In other words, each employee enters into an individual contract with the fund administrator. Unlike the umbrella fund, their contributions are not pooled in one large fund with other members. “One of the big advantages here is that when an employee leaves a company, there is no need to transfer ownership of the fund, as the retirement annuity belongs to the individual, not the employer. The employer merely pays the premiums on behalf of employees,” says Slabbert.

“Group retirement annuities may suit small employers who would still like to encourage financial prudence by offering benefits, without the administration requirements of the other options. There are also unique situations where it is more suitable for employees to contract directly with the fund,” explains Slabbert. However, the member foregoes the economies of scale of an umbrella fund or a large standalone fund. Therefore, it is necessary to perform a cost-benefit analysis to choose the most appropriate option.

 

Choosing the right retirement benefits option

There is no simple right or wrong answer when it comes to deciding which platform is best for a particular context. Umbrella funds are popular with smaller companies that can’t afford to administer their own fund, while large companies prefer standalone funds.

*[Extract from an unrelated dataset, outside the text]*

{"compound": "trigonal CuAgNiSn2", "space_group": "P3m1, #156", "method": "DFT (r2SCAN)", "theoretical density [g cm⁻³]": 8.812, "average nearest-neighbor distance ⟨dNN⟩ [angstrom]": 2.645, "a-axis lattice constant [angstrom]": 4.311, "c lattice constant [angstrom]": 5.473, "mean bond length between the Ag site and its 11 nearest neighbours [angstrom]": 2.899}
{"compound": "tetragonal MgZrNi2", "space_group": "P4/mmm, #123", "system": "67% unlike-species pairs, P4/mmm ordering", "method": "DFT (r2SCAN)", "theoretical density [g cm⁻³]": 6.427, "average nearest-neighbor distance ⟨dNN⟩ [angstrom]": 2.694}
{"compound": "tetragonal lead sulfide", "space_group": "I4/mmm, #139", "method": "DFT (PBEsol)", "theoretical density [g cm⁻³]": 7.755, "average nearest-neighbor distance ⟨dNN⟩ [angstrom]": 2.923, "a-axis lattice constant [angstrom]": 4.186, "c lattice constant [angstrom]": 5.846, "mean bond length between the Pb site and its 4 nearest neighbours [angstrom]": 2.942, "measured": "PbS (cubic, Fm-3m): density = 7.61 g/cm³"}
{"compound": "tetragonal AgNaIn2Se4", "space_group": "I-42m, #121", "method": "hybrid DFT (HSE06)", "theoretical density [g cm⁻³]": 4.795, "average nearest-neighbor distance ⟨dNN⟩ [angstrom]": 2.643, "a-axis lattice constant [angstrom]": 5.928, "c lattice constant [angstrom]": 13.33, "mean bond length between the Se site and its 4 nearest neighbours [angstrom]": 2.680}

“When you approach a financial advisor such as Ecsponent, there will be a host of factors to consider,” says Slabbert. “How big is your organisation, which industry do you operate in, and to what extent do you want to have influence over the investment strategy? This becomes important when the choice of investments can influence the type of returns possible.

“Also, fund selections must revolve around thorough financial advice and education, preservation strategies and providing members with the best value. The aim is to extract as much value as possible and enjoy the best returns over the course of a member’s working life. That way, a valued employee may be a step closer to a comfortable retirement. A fitting reward after years of faithful service, says Slabbert.